EXERCISE INSTRUCTIONS =
Answer from the text below on Civil War photographs:
(a) What type of print was the glass-plate negative exposed in a four-lens camera intended to produce?
(b) What identification does the National Archives assign to the second four-exposure plate?
(c) In which compass direction was the camera pointed for the four images of the wharf?

EXTRACT TO READ =
=== Begin Enclosure ===

In locating the camera positions, D.P. had accepted a challenge that historian William A. Frassanito issued implicitly in his 1983 classic, Grant and Lee: The Virginia Campaigns 1864-1865—find the sites on a modern landscape that is “densely wooded with numerous hollows.”

A decade after publishing the Military Images article, Belle Plain again captured my imagination when I suddenly noticed that one of D.P.’s site-identified images, shown here alongside a modern near-equivalent that he made around 2000:


…had originated with a glass-plate negative–intended to produce carte de visite photographic prints–that was exposed in a four-lens camera to record four slightly different, sequential scenes:

The plate had recently been posted online, as a digital file, in an intermittently accessible sampler of Civil War photographs in the collection of the National Archives.

Over the years, different exposures from this same plate have appeared singly in a number of publications, and all four exposures appeared together at least once online, but only as cropped details and in a 2008 discussion limited to evaluating them for information about Confederate uniforms. The particular exposure, from the four, that had appeared in Frassanito’s 1983 book was accompanied by his attribution to a photographer or photographers working for Brady & Co., his dating of the image—along with all the other views of Confederate prisoners at the various Punch Bowl locations—to May 16 or May 17, 1864, and his observation that one of the Confederate prisoners likely wears headgear-insignia of the Fourth Alabama Infantry.

Inspired to look for other, four-exposure plates, I found a second one at the same online source:

The National Archives assigns this an identification of “Pontoon landing, James River, Va.” I suspected that the caption was in error, and that the subject was instead one of the Union wharves along Potomac Creek. D.P. Newton confirmed my suspicion, and specified that the structure was easternmost of the five Potomac Creek wharves of 1864 for which he has thus far found historical documentation. The distinctive, four-exposure format presumably ties the plate to Brady & Co. I found no specific date, but it was likely sometime between May 16, 1864, by which time this particular wharf was extant on Potomac Creek and attracting the attention of at least one other photographer, and May 18, when, Frassanito suggests, all the photographers were departing or had departed for Fredericksburg.

To make the four images of the wharf, the photographer pointed his camera northeast across Potomac Creek, in the foreground, the narrowing peninsula of Marlborough Point, middleground, and the Potomac River, background, towards the distant landmass of Maryland.

The photograph below shows the site of the same wharf today but looks in a different direction—northwest—to accommodate postwar forest cover and the present lack of convenient access to the overhanging bluff used by the Civil War photographer. Factoring for the post-Civil War erosion of Potomac Creek bank, D.P. Newton’s estimated area of the sites of the U-shaped wharf’s side-by-side entrance and exit in 1864 is marked by the blue arrow:

Accokeek Creek’s wide mouth opens onto Potomac Creek in left background. Courtesy of D.P. Newton.

=== End Enclosure ===

DATASET EXTRACT =

=== Begin Enclosure ===

Relaxed surfaces of La6BiS7 (R3)

Miller indices refer to the conventional cell with roughly a = 12.6 Å, c = 7.8 Å. A slab's termination, or an adsorbate's site, needn't be the most stable one. Unless it was free, the lattice is the bulk crystal's, which may come from another functional.

A (02-21) slab (3 Bi, 18 La and 21 S atoms), relaxed in r2SCAN with the first 16 atoms held:
42
Lattice="8.9268 0 0 -0.153 8.9255 0 0 0 28.9676" pbc="T T F"
S 3.785 3.725 12.223
S 5.133 0.613 12.282
La 4.414 6.705 12.608
S 7.294 5.979 13.154
S 1.536 7.265 13.189
La 1.014 4.377 13.759
La 7.699 8.823 13.931
S 1.621 1.507 14.475
S 7.384 2.816 14.462
La 4.547 2.031 14.902
Bi 3.778 5.061 15.356
S 5.114 8.193 15.393
La 6.821 5.503 16.08
La 2.146 7.798 16.066
S 0.669 5.001 16.744
S 8.249 8.113 16.685
S 1.126 5.166 7.992
La 0.103 2.689 8.449
S 2.786 1.75 8.84
S 6.11 2.778 8.77
La 3.624 4.47 9.338
La 5.253 0.05 9.434
S 6.002 6.063 10.026
S 2.875 7.331 10.159
La 0.089 6.432 10.407
Bi 8.214 0.474 10.646
S 0.583 3.702 11.073
La 2.269 1.076 11.621
La 6.619 3.352 11.625
La 0.116 2.154 17.033
S 2.955 1.507 17.583
S 6.212 2.563 17.594
La 5.408 8.637 18.296
La 3.472 4.415 18.597
S 6.123 5.789 18.904
La 0.046 6.492 19.112
S 2.815 7.35 19.057
S 0.829 3.7 19.802
La 6.902 3.224 20.238
La 2.157 1.142 20.279
Bi 7.977 0.228 20.525
S 4.258 2.826 20.908

A (02-21) slab (3 Bi, 18 La and 21 S atoms), relaxed in r2SCAN with the first 17 atoms held:
42
Lattice="8.9268 0 0 -0.153 8.9255 0 0 0 28.7009" pbc="T T F"
S 3.785 3.725 11.898
S 5.133 0.613 11.957
La 4.414 6.705 12.282
S 7.294 5.979 12.828
S 1.536 7.265 12.864
La 1.014 4.377 13.433
La 7.699 8.823 13.606
S 1.621 1.507 14.15
S 7.384 2.816 14.136
La 4.547 2.031 14.576
Bi 3.778 5.061 15.031
S 5.114 8.193 15.067
La 2.146 7.798 15.741
La 6.821 5.503 15.755
S 0.669 5.001 16.419
S 8.249 8.113 16.36
La 0.104 2.167 16.744
La 0.077 2.68 8.206
S 2.79 1.745 8.448
S 6.126 2.775 8.396
La 5.206 0.06 9.112
La 3.703 4.391 9.126
S 6.033 6.091 9.706
S 2.806 7.219 9.723
Bi 8.202 0.522 10.309
La 0.047 6.482 10.318
S 0.688 3.731 10.682
La 2.248 1.178 11.282
La 6.652 3.369 11.278
S 2.939 1.562 17.283
S 6.176 2.595 17.276
La 5.48 8.621 18.121
La 3.383 4.511 18.186
S 6.188 5.805 18.536
S 2.761 7.281 18.505
La 0.047 6.448 18.868
S 0.645 3.723 19.467
Bi 8.405 0.357 19.919
La 6.591 3.015 20.069
La 2.489 1.399 20.162
S 5.058 0.61 20.607
S 3.992 3.784 20.729

A (21-31) slab (3 Bi, 18 La and 21 S atoms), relaxed in r2SCAN with the first 18 atoms held:
42
Lattice="7.6865 0 0 -0.1777 12.7309 0 0 0 26.4933" pbc="T T F"
S 7.215 6.272 11.217
S 3.319 12.68 11.216
S 4.69 8.529 11.407
S 0.803 10.375 11.453
S 2.398 3.108 11.952
S 6.255 3.116 12.005
La 4.545 5.423 12.386
La 0.696 0.705 12.537
Bi 2.105 7.249 13.218
S 5.895 11.698 13.246
La 6.869 8.701 13.325
La 3.132 10.347 13.327
La 4.498 1.508 13.673
La 0.558 4.555 13.79
S 5.999 6.244 14.849
S 2.031 12.567 14.85
S 7.371 2.093 15.04
S 3.484 3.939 15.086
S 6.2 4.529 8.099
S 3.725 9.545 8.413
S 7.508 9.246 8.487
La 5.563 7.151 8.913
La 1.733 11.434 8.992
Bi 7.342 0.914 9.124
S 3.186 5.433 9.566
La 4.564 2.768 9.715
La 0.6 4.004 9.821
La 1.892 7.92 10.104
La 5.682 10.935 10.147
S 0.82 9.594 15.501
S 4.857 9.473 15.871
La 6.797 11.937 16.017
La 3.278 6.855 16.35
La 5.814 3.873 16.82
La 1.904 2.148 16.896
S 0.847 5.01 16.875
La 7.215 7.583 17.258
La 2.673 10.833 17.384
Bi 4.744 0.908 17.556
S 0.708 12.609 18.191
S 5.109 6.079 18.325
S 1.959 8.308 18.426

A (10-10) slab (3 Bi, 18 La and 21 S atoms), relaxed in r2SCAN with the first 18 atoms held:
42
Lattice="7.8622 0 0 0 12.5157 0 0 0 26.2672" pbc="T T F"
S 5.693 3.088 11.221
S 1.739 9.396 11.216
S 4.359 11.589 11.433
S 0.451 0.948 11.458
S 2.877 6.258 11.957
Bi 6.696 6.258 11.957
La 0.776 3.809 12.417
La 4.56 8.683 12.426
La 6.017 0.826 13.22
S 3.072 2.222 13.193
S 6.98 10.304 13.223
La 1.939 11.708 13.236
La 4.56 4.64 13.824
La 0.776 7.88 13.848
S 6.98 3.138 14.829
S 3.072 9.346 14.834
S 1.739 5.331 15.046
S 5.693 7.205 15.071
S 6.572 4.978 7.974
S 2.775 7.509 8.008
Bi 1.418 12.371 7.988
S 5.41 0.243 8.572
La 7.275 2.359 8.837
La 3.44 10.133 8.868
La 0.475 6.75 9.278
La 4.391 5.744 9.521
S 1.839 3.958 9.631
S 5.819 8.597 9.577
La 7.185 11.041 10.145
La 3.326 1.482 10.157
Bi 4.136 0.062 15.873
La 1.996 2.531 16.015
S 0.256 12.507 15.966
La 6.057 9.925 16.061
La 7.26 5.501 16.729
La 3.355 7.012 16.768
S 4.517 4.264 16.974
S 0.565 8.207 16.988
La 2.102 10.583 17.232
La 6.256 1.902 17.273
S 4.341 9.179 18.218
S 0.505 3.409 18.262

A (01-12) slab (3 Bi, 18 La and 21 S atoms), relaxed in r2SCAN with the first 18 atoms held:
42
Lattice="7.6865 0 0 0 12.5157 0 0 0 26.5943" pbc="T T F"
S 6.073 2.211 11.351
S 2.209 4.035 11.383
Bi 4.786 6.258 11.516
S 0.981 0 11.621
La 3.309 1.618 12.567
La 7.226 4.636 12.697
La 1.995 10.09 13.044
S 0.993 7.185 13.194
La 5.88 8.706 13.185
S 4.868 11.568 13.207
La 7.047 0.807 14
La 3.239 5.431 14.143
S 5.079 3.12 14.5
S 1.249 3.17 14.519
S 3.57 8.469 15.047
S 7.392 10.293 15.079
Bi 2.283 0 15.211
S 6.165 6.258 15.317
Bi 7.033 0.279 7.625
S 3.516 6.073 8.078
La 5.65 7.679 8.93
S 7.271 5.211 9.234
La 1.702 11.27 9.168
La 4.647 3.788 9.356
S 3.358 1.102 9.492
La 0.699 2.42 9.57
La 1.864 6.896 10.269
S 3.717 9.495 10.268
La 5.674 11.854 10.388
S 7.567 9.341 10.554
La 0.8 7.947 16.284
La 4.708 10.774 16.365
S 6.018 0.8 16.889
La 7.355 3.586 16.941
S 2.15 5.446 16.92
La 3.519 2.627 16.996
La 4.545 7.056 17.604
La 0.641 11.668 17.773
S 2.58 9.525 18.045
S 6.448 9.123 18.07
S 5.227 4.446 18.45
S 1.347 1.827 18.498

=== End Enclosure ===

RESULT OF THIS TASK =
(a) Carte de visite photographic prints.
(b) "Pontoon landing, James River, Va."
(c) Northeast.